The praise of the national virtue of independence, which is the moral of his poem, was the natural voice of a time when Scotland was rejoicing at its escape from the imperial schemes of the Plantagenet kings; but it deserves note that Barbour bases it on the value of personal freedom—
A! fredom is a noble thing;
Fredom mais man to haf liking,
Fredom all solace to man giffis:
He lifis at es that frely lifis—
and laments the position of the serfs whose emancipation had not yet come:—
Schortly to say is nane can tell
The sair condicioun of a threll.
In other passages he shows a gentleness which recalls Chaucer, as in the anecdote of the king stopping his host to provide for the delivery of a poor woman. But his humour is far inferior. As a compensation he never trenches on the coarseness to be found not only in the English, but in a worse form in some of the later Scottish poets. His range and depth of observation are also much more limited. Instead of the comedy of human nature in the ‘Canterbury Tales,’ he has given us only a drama of war with a single hero. His other poems are almost literal translations: the ‘Legends of the Saints’ from the ‘Legenda Aurea,’ and the Troy book from Guido da Colonna's ‘Historia Destructionis Troiæ.’ His imagination required facts or legends to stimulate it. He is not a creative poet. It is only on rare occasions that he indulges even in the graces of composition sometimes thought inseparable from poetry. To one of these, his description of spring, the reader is referred as representing his verse at its best; but to compare it, as has been done, with the melodious ease of Chaucer's rhythm is too severe a trial.

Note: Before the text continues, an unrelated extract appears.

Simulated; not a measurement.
{"film": "amorphous Ga–Zn oxide (Ga:Zn = 2:1)", "defect": "one added H", "series": "Added H atoms in amorphous Ga–Zn oxide (Ga:Zn = 2:1), from site to site", "method": "Plane-wave PAW DFT in our DFT code, at the one k-point (¼, ¼, ¼) and at the film's own fixed lattice. r²SCAN found the structures, with the middle of a smooth cutoff at 330 eV in the searches and then at 540 eV. HSE06, DD-PBE0 and HISS are single points at those structures, at 510 eV. DD-PBE0 has 1/ε∞ = 0.313 of exact exchange, by the film's calculated ε∞, and HISS is a double range-separated hybrid. An even number of electrons was relaxed without spin, and then tested for a lower magnetic state in r²SCAN, but in the hybrids only at saddles with a narrow gap. \"HSE06, relaxed\" is no single point, but has each structure converged again in HSE06. At each charge DFT relaxed starting structures about the site, and for a full shell that stayed there a learned potential proposed more. The lowest form at the site was taken, which needn't be the lowest in the cell. Where hops were searched, it then settled, step by step, into any lower minimum that it reaches, with its electrons kept, over less than 0.2 eV or before any hop, and values are for the settled form unless they say otherwise. H was searched throughout one sphere, of radius 3.5 Å about an O, so its forms lie at different places. At +1 it's a hydroxyl. At −1 it was searched as H⁻ on metal, and separately as a hydroxyl beside two electrons that metals trap, and a level takes the lower of those in each method unless it says otherwise. That second search mostly began by drawing two metals together as the O between them made way. It had no learned potential, hops or settling, so how fast its form arises is unknown, and charge 0 wasn't started from it. A formation energy has the Fermi level at the conduction edge, counts O from ½O₂ and H from ½H₂ at rest, and has Kumagai and Oba's correction for a charge's images. A level (q/q′) is the Fermi level at which those charges tie. Levels are counted from the same method's conduction edge in the perfect cell, with its atoms at rest, so a negative one is in the gap and a positive one in the band. That edge is at Γ, from a 2×2×2 mesh. Electrons that spread over more than a quarter of the atoms are the band's, and give no value. Atoms' shares and charges, lengths and harmonic wavenumbers are r²SCAN's. A free energy adds the ideal gas and three modes for each atom that comes or goes, and no other change in the film's vibrations or edges. To see whether the glass itself had relaxed, each full shell's form was undone, with any missing O put back in the best of up to 25 holes. A form one hop away wasn't, and may include such a gain. It's the end of one of the lowest few hops, and others may end lower. In, Ga and Zn count as bonded to O within 2.65, 2.35 and 2.5 Å, and to H within 2.45, 2.2 and 2.25. A bond to O is broken or made if it passes that by 0.15 Å on both sides. Coordinates are in Å from the O, the vacant site, the H or the middle of two H.", "film's_making": "The film is modelled by 8 cubic, periodic and stoichiometric cells of 168 atoms, with no surface and no hydrogen of their own. A learned potential cooled each from a melt, at 10 K/ps from 1,900 to 700 K, at no pressure. r²SCAN relaxed the cells to zero pressure, though a cube keeps a shear stress of about 1 GPa, and aged them: it put a vacancy (neutral, and +2) or a proton at each O, or a hydride beside each metal atom, relaxed, undid that and relaxed again, and kept any form that was over 0.04 eV lower with no O–O or metal–metal bond. A wider search can still find lower ones. A sputtered or ALD film isn't made so, and its structure may differ.", "known_errors": "At 34 sites r²SCAN's search was repeated with twice the effort and another seed. Of their 60 forms, 49 kept their energy within 0.05 eV. Seven came out lower, by up to 0.4 eV (about 30% of r²SCAN's gap), and four higher, by up to 0.75. Where a search of the whole cell converged a vacancy, H⁺ or H⁻ at the same site, that was over 0.05 eV lower in 45 of about 520 comparisons, and by up to 0.9. Forms in five compositions were relaxed again in cells eight times as large, in r²SCAN at the lower cutoff and with no new search. Some bare vacancies then gave their electrons to the band, and fell by 0.4 to 1.5 eV (30% of r²SCAN's gap or more), so the small cell can hold forms that a film wouldn't. They were all three neutral ones whose filled level lay within 0.3 eV of the conduction edge, three of 13 from there to 0.7, and seven of eight at +1 within 0.6, but none of 14 deeper forms. With electrons kept at the defect, 39 levels moved by 0.05 eV (root mean square; 4% of that gap), and 81 formation energies by 0.06, but 20 others, in which more than five atoms move over 0.5 Å, by 0.18 (15%). At the same structures, 16 r²SCAN levels differed in VASP by 0.04 eV, and 40 formation energies by 0.07 (root mean squares; 3 and 5% of the gap). From each method's conduction edge, 29 levels lay on average 0.57 eV higher in r²SCAN than in the RPA with G₀W₀'s edge, and 0.40 higher in HSE06 (19 and 14% of G₀W₀'s gap). DD-PBE0's and HISS's differed from the RPA's by 2 and 5% of it (root mean squares), though their gaps are 17% wider. Those tests were made before the hydroxyl was searched at −1. With about twice the starts its energy stayed within 0.05 eV at 17 of 24 sites, fell at six, by up to 0.3 eV (about 25% of r²SCAN's gap), and rose at one, by 0.4. But at 27 of the 101 sites whose sphere held one of the lowest forms of a search of the whole cell, that lay under the site's own, by a median of 0.4 eV and up to 1.2, and in 20 of 147 cells a site's lay under the whole cell's, by up to 0.5. Where both searches were made, each takes a lower one among the other's few fully converged forms, but others may be missed by as much. In cells eight times as large, 20 forms with two electrons trapped beside one H were relaxed again too. Five of the nine whose filled level lay over r²SCAN's conduction edge or within 0.3 eV of it gave them to the band, but none of 11 deeper ones. With their electrons kept, their levels moved by 0.05 eV (root mean square; 3% of r²SCAN's gap). With the hydroxyl, 13 r²SCAN levels differed in VASP by 0.02 eV (2% of the gap), and 11 lay on average 0.57 eV over the RPA's, HSE06's 0.36 over, DD-PBE0's 0.04 under and HISS's 0.06 over (19, 12, 1 and 2% of G₀W₀'s gap). The correction for images puts its whole charge at the H, which by a model of two point charges lowers its level by about 0.02 eV.", "lab_check": "We found no measured thermodynamic level or formation energy of this defect in an amorphous film, so those and their trends with composition are unchecked. r²SCAN and HSE06 make H a shallow donor in crystalline ZnO, In₂O₃ and β-Ga₂O₃, as H or muonium is observed to be, while DD-PBE0 and HISS put its (+1/−1) level 0.3 eV under β-Ga₂O₃'s conduction edge. In dense amorphous InGaZnO₄ each method makes the lowest H⁺ stabler than the lowest H⁻ up to the conduction edge, in all eight cells, and in HSE06 no neutral atom was stable at any of 58 sites, as measured carriers and muons imply. A hydroxyl beside two trapped electrons, which was searched after that check, is stabler than the cell's lowest H⁺ at the edge in one of them in DD-PBE0 and HISS, and in none in r²SCAN or HSE06. With no bar set, H⁻'s filled level there (at the 50 or so sites where it stood out from the valence band) was on average 27% shallower in HSE06 than a measured state that grows with H but may be OH's, and 3 to 6% deeper in HISS and DD-PBE0. Five of hydrogen's harmonic wavenumbers in crystalline ZnO and In₂O₃ were 5.3% from measured ones in r²SCAN (root mean square, with the stretches' anharmonicity taken out), which just misses our bar of 5%. HSE06's gap of amorphous InGaZnO₄ is 21% under measured ones, and DD-PBE0's and HISS's are 8 to 9% over.", "cell": {"atoms": "Ga48 Zn24 O96", "side_Å": 12.69, "film's_density_g/cm³": 5.08}, "site": "cell 3, site 93, an O that was chosen at random, apart from its cell's others", "cell's_gap_eV": {"r²SCAN": 1.63, "HSE06": 2.83, "DD-PBE0": 4.18, "HISS": 3.8, "HSE06, relaxed": 2.89}, "calculated_static_permittivity_in_the_correction": 10.4, "charges": [{"charge": "+1", "starting_structures": "62, of which 17 went to another place or bonding", "hydrogen_is": "a hydroxyl", "hydrogen": [{"nearest_O_Å": 0.973, "next_O_Å": 2.12, "between_those_O_Å": 2.77, "nearest_O's_metals": "Ga at 1.93 Å (5 O), Zn at 2.08 Å (5 O), Zn at 2.16 Å (5 O)", "Bader_charge_e": 0.59}], "from_the_chosen_site_Å": 3.25, "film's_change": {"furthest_move": "O by 0.56 Å", "move_over_0.5_Å": "1 O", "bonds_broken": "1 Zn–O", "bonds_made": "1 Zn–O"}, "atoms_within_3.5_Å_xyz": "H 0.00 0.00 0.00; O 0.67 0.32 -0.63; O 0.33 -0.09 2.09; O -1.81 -1.09 0.24; Zn 1.76 1.34 0.83; Ga -0.36 1.15 -2.04; Ga -1.03 -1.34 1.87; Zn 1.90 -1.34 -1.25; Ga -1.24 -1.98 -1.29; O -1.94 1.67 -1.24; O 0.40 -2.67 -0.93; O -1.29 -0.63 -2.57; Zn -3.02 0.34 -0.34; Zn 1.78 -1.59 2.09; O 0.80 3.07 0.77; O 2.90 -1.47 0.50; O 0.10 -2.80 1.93; O 0.79 2.69 -2.07", "H's_wavenumbers_cm⁻¹": [3608, 953, 781], "formation_energy_eV": {"r²SCAN": -0.44, "HSE06": -0.21, "DD-PBE0": 0.31, "HISS": 0.11, "HSE06, relaxed": -0.18}, "of_which_the_images'_correction_in_r²SCAN_eV": 0.13, "to_add_for_a_free_energy_eV": {"for its H, against 0.05 bar of H₂": {"100 °C": 0.45, "250 °C": 0.57, "400 °C": 0.7}}}, {"charge": "0", "starting_structures": "2, of which 1 gave electrons to the conduction band", "hydrogen_is": "H on metal", "hydrogen": [{"nearest_O_Å": 2.347, "its_metals": "Zn at 1.71 Å (4 O), Ga at 1.91 Å (5 O)", "Bader_charge_e": -0.16}], "from_the_chosen_site_Å": 2.83, "film's_change": {"furthest_move": "O by 0.17 Å"}, "formation_energy_eV": {"r²SCAN": 2.15, "HSE06": 2.48, "DD-PBE0": 2.55, "HISS": 2.61}}, {"charge": "−1", "searched_as": "H⁻ on metal", "starting_structures": "45, of which 11 went to another place or bonding and 4 gave electrons to the conduction band", "hydrogen_is": "H on metal", "hydrogen": [{"nearest_O_Å": 2.423, "its_metals": "Ga at 1.67 Å (5 O), Zn at 1.75 Å (4 O)", "Bader_charge_e": -0.5}], "from_the_chosen_site_Å": 2.56, "film's_change": {"furthest_move": "O by 0.28 Å"}, "atoms_within_3.5_Å_xyz": "H 0.00 0.00 0.00; Ga 1.63 -0.26 0.22; Zn -1.71 -0.35 -0.15; Ga 0.05 1.74 -1.41; O 1.75 1.05 -1.32; O -1.34 0.62 -1.94; O 1.16 -1.45 1.67; O -1.69 -0.41 1.80; O -0.66 2.56 0.10; O 1.53 1.21 1.83; O 1.88 -1.61 -1.19; O -1.80 -2.27 -0.58; Zn -0.69 -2.06 2.07; Ga 0.33 2.59 1.63; Zn 1.97 -0.48 -2.78", "H's_wavenumbers_cm⁻¹": [1773, 998, 691], "highest_filled_Kohn–Sham_level_with_over_8%_on_H,_where_near_or_over_the_valence_edge_eV": {"r²SCAN": -1.02, "HSE06": -2.03, "DD-PBE0": -3.3, "HISS": -2.82, "HSE06, relaxed": -2.07}, "formation_energy_eV": {"r²SCAN": 1.16, "HSE06": 0.98, "DD-PBE0": 0.42, "HISS": 0.6, "HSE06, relaxed": 0.94}, "of_which_the_images'_correction_in_r²SCAN_eV": 0.14, "to_add_for_a_free_energy_eV": {"for its H, against 0.05 bar of H₂": {"100 °C": 0.33, "250 °C": 0.45, "400 °C": 0.58}}}, {"charge": "−1", "searched_as": "a hydroxyl beside two trapped electrons", "starting_structures": "83, of which 19 gave electrons to the conduction band, 27 went to another place or bonding and 3 trapped their charge elsewhere in the film", "hydrogen_is": "a hydroxyl", "hydrogen": [{"nearest_O_Å": 0.99, "next_O_Å": 1.65, "between_those_O_Å": 2.63, "nearest_O's_metals": "Ga at 1.89 Å (4 O), Zn at 2.09 Å (4 O), Zn at 2.45 Å (5 O)", "Bader_charge_e": 0.59}], "trapped_electrons": {"of_the_highest_filled_level": "Ga with 2 O has 29% (and gains 0.92 e), Ga with 4 O has 10% (and gains 0.24 e)", "closest_of_those_metals": "Ga–Ga at 2.59 Å, against 3.38 in the perfect film"}, "from_the_chosen_site_Å": 2.6, "film's_change": {"furthest_move": "O by 1.13 Å", "move_over_0.5_Å": "2 O and 2 Ga", "bonds_broken": "3 Ga–O and 1 Zn–O", "bonds_made": "2 Ga–O and 1 Zn–O"}, "atoms_within_3.5_Å_xyz": "H 0.00 0.00 0.00; O 0.02 -0.03 -0.99; O 0.15 -0.01 1.64; Ga 0.92 1.59 1.12; Ga -1.40 -1.27 -1.19; Zn 1.53 -1.47 -1.03; O 2.18 1.38 -0.17; O -0.52 2.56 0.55; O -2.52 -1.20 0.28; O -0.15 -2.65 -1.10; Ga 1.32 -1.32 2.24; Ga -1.86 -0.95 2.23; O 2.04 -2.18 0.72; Zn 1.35 1.54 -2.32; O -0.87 -2.60 2.11", "H's_wavenumbers_cm⁻¹": [3177, 1287, 915], "trapped_electrons'_Kohn–Sham_level_eV": {"r²SCAN": -1.0, "HSE06": -1.74, "DD-PBE0": -2.92, "HISS": -2.37, "HSE06, relaxed": -1.77}, "formation_energy_eV": {"r²SCAN": 1.07, "HSE06": 0.79, "DD-PBE0": 0.26, "HISS": 0.5, "HSE06, relaxed": 0.77}, "of_which_the_images'_correction_in_r²SCAN_eV": 0.11, "to_add_for_a_free_energy_eV": {"for its H, against 0.05 bar of H₂": {"100 °C": 0.45, "250 °C": 0.58, "400 °C": 0.71}}, "relaxed_at_+1,_in_r²SCAN_at_the_lower_cutoff": {"over_the_form_given_at_+1_eV": 0.62, "film's_furthest_atom_from_its_first_place_Å": 0.6}}], "level_(+1/−1)_from_the_conduction_edge_eV": {"r²SCAN": 0.76, "HSE06": 0.5, "DD-PBE0": -0.02, "HISS": 0.19, "HSE06, relaxed": 0.48}, "that_level_with_each_form_at_−1_eV": {"searched as H⁻ on metal": {"r²SCAN": 0.8, "HSE06": 0.59, "DD-PBE0": 0.05, "HISS": 0.25, "HSE06, relaxed": 0.56}, "searched as a hydroxyl beside two trapped electrons": {"r²SCAN": 0.76, "HSE06": 0.5, "DD-PBE0": -0.02, "HISS": 0.19, "HSE06, relaxed": 0.48}}, "stable_charge_at_the_conduction_edge,_before_any_hop": {"r²SCAN": "+1", "HSE06": "+1", "DD-PBE0": "−1", "HISS": "+1", "HSE06, relaxed": "+1"}, "those_methods_agree_on_it": false, "repeats": [{"method": "r²SCAN in VASP 6.6.1, with its usual PAW potentials (In_d, Ga_d, Zn, O and H), at 600 eV and at the same k-point and structures. Where a filled level lies within 0.5 eV of the conduction edge, the lower of a singlet and a triplet is taken. A charged cell's PBEsol start warns of BRMIX, as it begins from neutral atoms. The gases, the alignment, the gap and the edge are VASP's own, the last two from a run at Γ alone.", "cell's_gap_eV": 1.57, "formation_energy_by_charge,_with_the_first_form_at_−1_eV": {"+1": -0.44, "−1": 1.18}, "level_(+1/−1)_with_the_first_form_at_−1,_from_the_conduction_edge_eV": 0.81}], "notes": ["At charge 0, relaxing in HSE06 led to another structure, with a move of 0.7 Å, so that has no value."], "note_on_the_runs": "A run of rough relaxations has up to four, with the time of all and the steps of the longest.", "run_times": ["rough r²SCAN relaxations of a search, in our DFT code, 56 runs (168 to 169 atoms): 66 to 2,314 s each on 4 vCPUs (AMD EPYC, Intel Xeon).", "relaxations with a learned potential, and not DFT, 2 runs (169 atoms): 6 to 8 s each on one shared H100.", "r²SCAN relaxation and single point, in our DFT code, 5 runs (168 to 169 atoms): 216 to 640 s each on 8 vCPUs (Intel Xeon).", "single points in HSE06, DD-PBE0, HISS, with the search for lower states, in our DFT code, 5 runs (168 to 169 atoms): 38 to 90 s each on one H100.", "HSE06 relaxation and single point, in our DFT code, 5 runs (168 to 169 atoms): 20 to 43 s each on one H100.", "r²SCAN force constants by finite differences, in our DFT code, 3 runs (169 atoms): 382 to 1,328 s each on 8 vCPUs (Intel Xeon).", "the molecule H₂ in each method, in our DFT code (2 atoms): 56 s on one H200.", "single points in r²SCAN, HSE06, DD-PBE0, HISS, with the search for lower states, in our DFT code (168 atoms): 125 s on one H100.", "single points in HSE06, with the search for lower states, in our DFT code (168 atoms): 35 s on one H100."]}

The German edition of the ‘Legends of the Saints’ claims for that poem a superiority over the ‘Brus’ in form and skill in composition, but this seems the partiality of an editor. There is little in this respect to choose between them, and the interest of the historical surpasses that of the legendary poem.
The few romances and other poems of earlier date than Barbour, whose authors are for the most part unknown, and which exist only in fragmentary form, cannot displace him from the unique position of being the father both of vernacular Scottish poetry and Scottish history. Blind Harry's ‘Wallace’ is a century later; Wyntoun was a contemporary, but of a younger generation. In virtue of this position Barbour did much to fix the dialect which sprang from the Northumbrian or northern English, and was preserved by the writers who succeeded him in the form known as broad Scotch, though it is still called by Barbour and even later Scottish poets ‘Inglis,’ or by one of them ‘Inglis of the northern leid.’ His works have therefore a special linguistic interest which has attracted the notice of modern philologists.
The chief manuscripts of the ‘Brus’ are those in the Advocates' Library, Edinburgh, and in St. John's College, Cambridge, both of which are transcripts by John Ramsay towards the end of the fifteenth century. The oldest printed edition extant is that ‘imprentit at Edinburgh by Robert Likprink at the expensis of Henrie Charteris, MDLXXI,’ of which a copy, probably unique, was sold at the sale of Dr. D. Laing's library for 142l. 10s. This was followed by the edition of Hart in 1616, and there have been many since, of which the best are those of Dr. Jamieson, Mr. Cosmo Innes, and the Early English Text Society (edited by Skeat). The only manuscripts of the fragments on the Trojan war are appended to two manuscripts of Lydgate's poem on the same subject, one in the Bodleian and the other in the Cambridge University Library. They have been printed by the Early English Text Society. The ‘Legends of the Saints’ exists only in a single manuscript in the same Cambridge Library. The ‘Legend of St. Machar’ was printed from it by Horstmann in his ‘Altenglische Legenden, neue Folge,’ Heilbronn, 1881, and the remainder, along with the fragments of the poem on the Trojan war, were published by the same editor at Heilbronn in 1882.
[Exchequer Rolls of Scotland, vols. ii. and iii.; Registrum Episcopatus Aberdonensis, Spalding Society; Rymer's Fœdera. Brief memoirs are prefixed to the various editions of the Bruce, and his position as a poet is estimated in Warton's History of English Poetry, Irving's History of Scottish Poetry, and Mätzner's Altenglische Sprachproben.]